The 727's tri-jet layout enables the crew to keep the pod engines at static thrust and use the central engine for variable thrust to assist in achieving the correct speed for spraying.
Boeing 727-2S2F(RE) G-OSRA, the last 727 ever built, in the hangar at T2’s base at Doncaster Sheffield Airport, from where the 727s can be mobilised in four hours to respond to oil spills worldwide.
A practice spray run over the North Sea. For spraying operations, the aircraft is flown at altitudes between 150ft (45m) and 1,500ft (457m) and at speeds from 150kts (277km/h) to 170kts (315km/h).
A close-up of the TERSUS Aerial Dispersant System releasing fluid.
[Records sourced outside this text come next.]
DFT results

r²SCAN gives a (001) film of Sr2Pd (ca. 10 Å thick, outermost strontium exchanged for calcium) a N(E) within ~0.2 eV of E_F of 0.703 states/eV per atom.
r²SCAN predicts that Au4Cu2Li3 (C2/m) has an average distance between Li and its 12 nearest neighbours of 2.757 Å.
LDA gives Ta replacing Hf (Ta_Hf) in HfTe2 (hafnium ditelluride) (P6_3mc) (1 in every 8 substituted) (remark: doubtful: it includes the strain energy of another functional's geometry) a substitutional energy of 1.5 eV.
r²SCAN gives Ti2NbPd9 (P4/mmm) a unit-cell edge length a of 3.910 Å and a c-axis length of 11.74 Å.
HSE06 predicts that the (001) surface plane of beta-bismuth ferrite (Pnma) (t_film = 5.4 Å) (remark: not the ground state) has a highest spin moment of any atom of 3.976 μB.
SOGGA gives a neutral Br vacancy in CsSrSbBr6 (P312) (27-atom cell, from the pure elements) (remark: doubtful: it includes the strain energy of another functional's geometry) a formation energy of 2.7 eV.
SG4 predicts that the (11-20) surface plane of KBiSTe (R3m) (t_film = 6.4 Å) has an EA of 3.1 eV.
r2SCAN+SOC gives NaLiZnTe2 (P3m1) (remark: doubtful: it includes the strain energy of another functional's geometry) a formation energy per atom of -0.9 eV per atom.
HSE12s predicts that the (10-10) surface plane of TiMoSi (P-62m) (t_film = 11.9 Å) (remark: doubtful: it includes the strain energy of another functional's geometry) has a surface formation energy of 2.6 J/m2.
HISS+SOC predicts that the (11-20) surface plane of CdSnO3 (cadmium metastannate) (R3c) (t_film = 5.5 Å) has an EA of 4.4 eV.
HSE06@PBE gives the (10-10) surface of ZnTe (P63mc) (3.7 Å film) an ionization energy of 6.0 eV. Measurements on ZnTe (phase not stated) find an ionisation energy of 5.76 eV (photothreshold).
MACE-MPA-0 (machine-learned potential) gives Sb2AsTeSe (C2/m) (remark: doubtful: it includes the strain energy of another functional's geometry) a formation energy per atom of -0.1 eV per atom.
HSE06 predicts that Y3CuAl5 (P-62m) has a N(E) within ~0.2 eV of E_F of 0.348 states/eV per atom.
MACE-MPA-0 (machine-learned potential) gives a neutral S vacancy (V_S) in Sc2SeS (P6_3/mmc) (32-atom cell, μ_i = μ_i(pure element)) a formation energy of 4.1 eV.
PBEsol predicts that WMoO6 (Pm) (remark: doubtful: it includes the strain energy of another functional's geometry) has a formation energy per atom of -2.0 eV per atom.
MS0 gives a (001) film of NiAu (film thickness ~14 Å) a N(E) within ~0.2 eV of E_F of 0.547 states/eV per atom, a near-E_F spin polarization of -41.87 % and a highest spin moment of any atom of 0.855 μB.
HSE06 gives the (100) surface plane of Hf2Ge (I4/mcm) (t_film = 9.8 Å) a calculated VBM–CBM gap of 0.0 eV. When bulk Hf2Ge (I4/mcm) is measured, the band gap is 0 eV (metallic, no gap).
SevenNet-0 (machine-learned potential) gives the (11-20) surface of Pt2AuZn7 (P3m1) (6.4 Å film) a surface formation energy of 0.7 J/m2.
BEEF-vdW predicts that CsGaP (Immm) has a N(E) within ~0.4 eV of E_F of 0.214 states/eV per atom.
PBEsol gives a neutral Rh-on-Ge antisite defect (Rh_Ge) in CaRh2GaGe (I4mm) (25-atom cell, μ_i = μ_i(pure element)) a formation energy of 2.3 eV.
PBEsol gives Zr5IrGa2 (I4/mmm) a mean atomic volume of 19 A^3/atom.
PBEsol predicts that Os replacing Fe (Os_Fe) (10-fold site) in Fe6B2Si (Immm) (1 in every 24 substituted) (remark: doubtful: the cells may be in different spin or electronic states, so their differences needn't come from the stated change) has a substitutional energy of 0.6 eV.
PBEsol gives the (11-20) surface plane of Nd2CN2O2 (P-3m1) (t_film = 3.8 Å) a highest spin moment of any atom of 2.818 μB.
PBEsol predicts that the (10-10) surface of Sc4AgZn2Al (R-3m) (5.5 Å film) has a surface formation energy of 1.5 J/m2.
r2SCAN+SOC predicts that the (101) surface plane of BaScAu (P4/nmm) (t_film = 12.1 Å) has an electron work function of 3.0 eV.
BEEF-vdW gives Sc4Pt2PdAg (R-3m) a N(E) within ~0.4 eV of E_F of 0.760 states/eV per atom.
PBEsol predicts that the (11-20) surface plane of LiSrP (P-6m2) (t_film = 4.2 Å) has a calculated VBM–CBM gap of 0.0 eV.
PET-OMat-S (machine-learned potential) predicts that Si replacing In (Si_In) in InAl3N2P2 (Pm) (1 in every 4 substituted) has a substitutional energy of -1.2 eV.
HSE06 gives the (110) surface plane of LaYNi2Ge4 (Amm2) (t_film = 7.4 Å) an electron work function of 3.8 eV.
PBEsol predicts that a neutral Lu vacancy (8-fold site) in Lu5Si3 (P63/mcm) (32-atom cell, Lu-rich) has a formation energy of 2.6 eV.
r²SCAN predicts that Al replacing Mg (Al_Mg) (site 2 of 2) in Ba5CaMg4 (P4/mmm) (1 in every 16 substituted) has a N(E) within ~0.4 eV of E_F of 0.997 states/eV per atom.
HSE06 gives the (10-10) surface plane of ScTi2Zn6 (P6/mmm) (t_film = 12.7 Å) (remark: doubtful: it includes the strain energy of another functional's geometry) a surface formation energy of 1.7 J/m2.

Pb7Ni8SiI8O48 (P1) / HSE06 (remark: the magnetic order is undecided) / largest atomic moment 1.71 μB / magnetisation 0.02 T / lead of parallel spins over the best other order -1 meV per magnetic atom
rhombohedral barium hafnium oxide Ba2Hf7O16 (R-3) / r2SCAN0 / computed least direct gap 7.00 eV / density 9.24 g/cm³ / energy above competing phases 47 meV/atom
Computed values

## TaTi3Si4 [Pmmm], Nb substituting for Ta, 1 in 4
PBEsol results
substitution energy: -0.2 eV

## 2H-tungsten disulphide [No. 194], Cr dopant on a W site (Cr$_{W}$), 1/8 substitution
MACE-MPA-0 (machine-learned potential) results
remark: doubtful: it includes the strain energy of another functional's geometry
substitution energy: 1.1 eV

## monoclinic In$_2$GaSb$_3$ (indium gallium antimonide) [No. 6], Ge dopant on a Sb site (Ge$_{Sb}$) (site 2 of 6), 1/12 substitution
PBEsol results
remark: doubtful
substitution energy: 0.5 eV

## trigonal CdZn$_2$O$_3$ (cadmium zinc oxide) [No. 156], Ga dopant on a Cd site (Ga$_{Cd}$), 1/4 substitution
PBE results
substitution energy: -2.0 eV

## trigonal Ge$_5$S$_7$Se$_3$ [No. 156], Te dopant on a Se site (Te$_{Se}$) (site 2 of 3), 1/12 substitution
PBE+D3(BJ) results
substitution energy: 0.4 eV

## cementite-type Pd$_3$P, Te dopant on a P site (Te$_{P}$), 1/8 substitution
PET-OMAD-S (machine-learned potential) results
substitution energy: 2.0 eV

## 6H-SiC [P63mc], P substituting for C (site 2 of 3), 1 in 24
PBEsol results
remark: doubtful: it includes the strain energy of another functional's geometry
substitution energy: 2.4 eV

## rhombohedral Sc$_3$InN$_4$ (scandium indium nitride) [No. 166], O dopant on a N site (O$_{N}$) (next to 3 In and 3 Sc), 1/16 substitution
PBEsol results
substitution energy: -2.9 eV

## cubic intermetallic NiMg [No. 221], Pt dopant on a Ni site (Pt$_{Ni}$), 1/16 substitution
SevenNet-0 (machine-learned potential) results
substitution energy: -1.8 eV

## orthorhombic lead scandium tantalate (Pb$_2$ScTaO$_6$) [No. 38], Sb dopant on a Pb site (Sb$_{Pb}$), 1/6 substitution
PBE results
remark: doubtful
substitution energy: 1.7 eV

## cubic intermetallic LuAu$_2$In [No. 225], Pd dopant on an Au site (Pd$_{Au}$), 1/16 substitution
PET-OMat-S (machine-learned potential) results
substitution energy: -0.4 eV

## monoclinic SiGe [No. 8], Sb dopant on a Ge site (Sb$_{Ge}$) (site 2 of 7), 1/21 substitution
PET-OMAD-S (machine-learned potential) results
substitution energy: 0.9 eV

## hexagonal Li$_2$AgP (lithium silver phosphide) [No. 194], Mn dopant on an Ag site (Mn$_{Ag}$), 1/6 substitution
SevenNet-0 (machine-learned potential) results
substitution energy: 0.5 eV

## monoclinic MgZn$_2$O$_3$ (magnesium zinc oxide) [No. 8], La dopant on a Mg site (La$_{Mg}$), 1/6 substitution
PBE results
remark: doubtful: it includes the strain energy of another functional's geometry
substitution energy: -0.4 eV

## AlB2-type yttrium diboride [No. 191], C dopant on a B site (C$_{B}$), (0001)-oriented, in-plane biaxial strain of -1%, 1 of 16 sites doped
PBE results
substitution energy: 0.5 eV

## monoclinic WMo$_3$S$_5$Se$_3$ [No. 6], As dopant on a Se site (As$_{Se}$) (next to 3 Mo), 1/6 substitution
PET-OMat-S+D3(BJ) (machine-learned potential) results
substitution energy: 1.1 eV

Computed values

Q: What does r²SCAN give for Ca3MgAg2 in P4/mmm, #123 (remark: metallic, and in good metals electrons carry most of the heat)?
A: The electronic thermal conductivity by Wiedemann Franz at 300 K (PBEsol) is 53 W/(m K), the bulk over shear modulus is 2.34, the longitudinal sound speed is 3.78 km/s, the transverse sound speed is 1.97 km/s, the mean sound speed is 2.21 km/s, the Debye temperature is 219 K and the minimum lattice thermal conductivity is 0.48 W/(m K).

The flow rate during spray operations is between 500 and 1,200 litres (109-264 gallons) per minute.
The TERSUS Aerial Dispersant System features seven interconnecting 2,200-litre (483-gallon) tanks.
Both 727-2S2F(RE)s operated by T2 were formerly used as freighters by FedEx in the United States.
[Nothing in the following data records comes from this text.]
First-principles data

Crystal; Symmetry; Case; Theory; Remark; Result; experiment
Li3TaO4; P2/c; (100) surface; r2SCAN; -; surface energy 0.74 J/m²; -
Y₃GaO₆; R3̄; -; r2SCAN; -; "density 5.34 g/cm³; energy above competing phases 47 meV/atom; cohesive energy 6.63 eV/atom"; -
CaSiO₃; C2/c; temperature: 300; HSE06; -; "lattice thermal conductivity in its best direction at 300 K by the Boltzmann equation in HSE06 6.10 W/(m K); mean lattice thermal conductivity with one isotope of each element at 300 K by the Boltzmann equation in HSE06 4.03 W/(m K); share of the heat-carrying phonons' scattering that is by four-phonon collisions at 300 K by the Boltzmann equation in HSE06 11.6 %; free path beyond which half of the heat is carried at 300 K by the Boltzmann equation in HSE06 6.3 nm; lattice thermal conductivity along a at 300 K by the Boltzmann equation in HSE06 3.19 W/(m K); lattice thermal conductivity along b at 300 K by the Boltzmann equation in HSE06 2.79 W/(m K)"; CaSiO3 (wollastonite, P-1): thermal conductivity 4.03 W/(m K) (polycrystal, 298 K, average over crystal orientations)
Mg₂MnGa₃; Cmcm; (0 0 1) surface plane; r2SCAN; -; surface energy 0.97 J/m²; -
LuFe₂ScO₆; P3; -; r2SCAN; -; "shear modulus 79 GPa; Young's modulus 206 GPa"; -
Ba₃Al₃P₅; R3̄c; -; r²SCAN+rVV10; -; bulk modulus 45 GPa; -
SiTe; Cmc2₁; -; perturbation theory (r²SCAN); -; electronic permittivity, as AMSET was given it 10.7; -
CaV4O6; C2/c; -; r²SCAN+U; -; computed band gap 0.56 eV; -
TbS₂; P4/nmm; (1 1 1) surface plane; r²SCAN+rVV10; -; work function 3.82 eV; -
Ba₂SiTe₄; P2₁/m; -; phonons at Γ and the response to a field (r²SCAN+rVV10); -; polar phonon's effective energy 11 meV; -
GdCu₄Ga; Cmmm; -; r²SCAN, with independent particles; -; "film's extinction coefficient k at 248 nm 2.21; film's refractive index n at 248 nm 1.75"; -
BaZnSi; P6₃/mmc; -; phonons alone in r²SCAN, at 300 K; -; "mean free path of electrons at 300 K in r2SCAN, with any correction for spin-orbit coupling 9.9 nm; phonon-limited resistivity at 300 K in r2SCAN, with any correction for spin-orbit coupling 59.70 μΩ cm"; -
Mg₃TeSe₂; Cc; -; r2SCAN; -; formation energy -1.32 eV per atom; -
NaInSi₂O₆ clinopyroxene; -; -; DD-r²SCANH with spin-orbit coupling; -; excess of the least direct gap over the band gap by DD-r2SCANH 0.14 eV; -
zinc-blende GaAs; F-43m; temperature: 300; PBEsol; -; lattice thermal conductivity along c at 300 K by the Boltzmann equation in PBEsol 38.03 W/(m K); thermal conductivity 0.46 W/(cm K) (300 K)
Bi₂TeS₂; R3̄m; -; r²SCAN's bands fitted to HSE06's (with spin-orbit coupling); -; band gap of the bands used, in HSE06 with spin-orbit coupling 0.52 eV; -
tetragonal LaVO4; I41/amd; -; derived from AMSET without the carriers' screening of phonons (r²SCAN's bands fitted to HSE06's, with spin-orbit coupling), and from the phonons' Boltzmann equation (r²SCAN); -; peak figure of merit with electrons at 900 K for the lattice scaled from 300 K 0.067; -
Sr₄TiN₄; P1̄; -; the Bethe-Salpeter equation (on r²SCAN's bands); -; "binding energy of the lowest singlet exciton by the Bethe-Salpeter equation 0.228 eV; height of the lowest singlet exciton above the lowest triplet 26.8 meV; best-polarised oscillator strength of the first bright exciton 1.6 per nm³; total oscillator strength of the first bright exciton 0.54 per nm³; separation of the lowest singlet from the first that isn't dark 0.000 meV; height of the first bright exciton above the lowest singlet 78 meV"; -
ScGe₂; Cmmm; (0 1 0) surface plane; r2SCAN; perhaps lowered by a distortion; surface energy 0.46 J/m²; -
Aurivillius-phase CaBi₂Nb₂O₉; -; (1 1 0) surface plane; r²SCAN+rVV10; perhaps lowered by a distortion; surface energy 1.17 J/m²; -
CaZnBi₂; P4/nmm; (1 0 2) surface plane; r2SCAN; -; surface energy 0.35 J/m²; -
rock-salt BaTe; Fm3̄m; temperature: 300, mass of: Ba, mass: 300.0; Boltzmann equation in r²SCAN, with Ba's mass set to 300; -; "share of the lattice thermal conductivity that is tunnelling between modes at 300 K by the Boltzmann equation in r2SCAN, with one element's mass changed 1.00 %; share of the heat-carrying phonons' scattering that is by four-phonon collisions at 300 K by the Boltzmann equation in r2SCAN, with one element's mass changed 13.0 %; free path beyond which half of the heat is carried at 300 K by the Boltzmann equation in r2SCAN, with one element's mass changed 32.7 nm; lattice thermal conductivity along a at 300 K by the Boltzmann equation in r2SCAN, with one element's mass changed 4.26 W/(m K); lattice thermal conductivity along b at 300 K by the Boltzmann equation in r2SCAN, with one element's mass changed 4.26 W/(m K); lattice thermal conductivity along c at 300 K by the Boltzmann equation in r2SCAN, with one element's mass changed 4.26 W/(m K)"; -
Ba₂P₆O₁₇; P2₁; -; r²SCAN+rVV10; -; bulk modulus 42 GPa; -
Sc₂SnTe₄; R3̄m; -; r²SCAN+rVV10; -; bulk modulus 32 GPa; -
LuAlO₃; Pnma; temperature: 300, mass of: Lu, mass: 40.0; Boltzmann equation in r²SCAN, with Lu's mass set to 40; -; "mean lattice thermal conductivity at 300 K by the Boltzmann equation in r2SCAN, with one element's mass changed 13.58 W/(m K); lattice thermal conductivity in its best direction at 300 K by the Boltzmann equation in r2SCAN, with one element's mass changed 14.44 W/(m K); lattice thermal conductivity in its worst direction at 300 K by the Boltzmann equation in r2SCAN, with one element's mass changed 12.28 W/(m K); ratio of the best direction's lattice thermal conductivity to the worst's at 300 K by the Boltzmann equation in r2SCAN, with one element's mass changed 1.18; mean lattice thermal conductivity with one isotope of each element at 300 K by the Boltzmann equation in r2SCAN, with one element's mass changed 13.62 W/(m K); mean width of the phonons, as a share of their frequency, at 300 K by the Boltzmann equation in r2SCAN, with one element's mass changed 1.00 %"; -
Sr₂Cu₂ZrS₅; C2/m; temperature: 900, bands: hse06; Boltzmann transport at a constant relaxation time (r²SCAN's bands fitted to HSE06's, with spin-orbit coupling); -; Seebeck coefficient without doping at 900 K -102 μV/K; -
CuHg₂GaS₄; I4̄; -; r2SCAN; -; "lattice thermal conductivity along a at 300 K by the Boltzmann equation in r2SCAN 1.00 W/(m K); lattice thermal conductivity along b at 300 K by the Boltzmann equation in r2SCAN 1.00 W/(m K); lattice thermal conductivity along c at 300 K by the Boltzmann equation in r2SCAN 0.92 W/(m K); free path beyond which half of the heat is carried at 300 K by the Boltzmann equation in r2SCAN 35.6 nm; mean lattice thermal conductivity with one isotope of each element at 300 K by the Boltzmann equation in r2SCAN 0.98 W/(m K); share of the heat-carrying phonons' scattering that is by four-phonon collisions at 300 K by the Boltzmann equation in r2SCAN 34.7 %"; -
Zr4N3; C2/m; -; r2SCAN; -; formation energy -1.71 eV per atom; -
Ba4Zr3O10; I4/mmm; -; Boltzmann equation in r²SCAN; -; "share of the lattice thermal conductivity that is tunnelling between modes at 300 K by the Boltzmann equation in r2SCAN 17.81 %; ratio of the lattice thermal conductivity in r2SCAN at 300 K in the best direction to that in the worst 1.71; lattice thermal conductivity in r2SCAN at 300 K in the worst direction 2.09 W/(m K); mean width of the phonons, as a share of their frequency, in r2SCAN at 300 K 4.7 %; mean lattice thermal conductivity at 300 K by the Boltzmann equation in r2SCAN 3.08 W/(m K)"; -
Cu₂MgSiSeS₃; Cm; (0 1 0) surface plane; r2SCAN; -; surface energy 0.69 J/m²; -
YSc3S6; P21/m; -; AMSET without the carriers' screening of phonons (r²SCAN's bands fitted to HSE06's, with spin-orbit coupling); -; "share of polar phonons in the pure crystal's scattering of electrons at 900 K 97 %; ratio of the best axis's peak power factor with electrons at 900 K by AMSET to the worst axis's at that doping 12.5; peak power factor with electrons at 900 K by AMSET along the best axis 10.7 μW/(cm K²); conductivity with 10¹⁹ electrons per cm³ at 900 K by AMSET 9 S/cm; mobility with 10¹⁹ electrons per cm³ at 900 K by AMSET 6 cm²/(V s)"; -
BaPd₂In; Pmmn; -; r2SCAN; -; "density 7.45 g/cm³; energy above competing phases -15 meV/atom; cohesive energy 3.86 eV/atom; states at Fermi level 0.34 per eV per atom"; -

One of the two Boeing 727-2S2F(RE)s operated by T2 for Oil Spill Response demonstrating its spraying capabilities at Farnborough in 2016. The TERSUS Aerial Dispersant System is visible on the underside of the aircraft's rear fuselage.
The good provenance of former FedEx aircraft and powerful Pratt & Whitney JT8D turbofan engines were two factors in the 727's selection for the oil spill response role.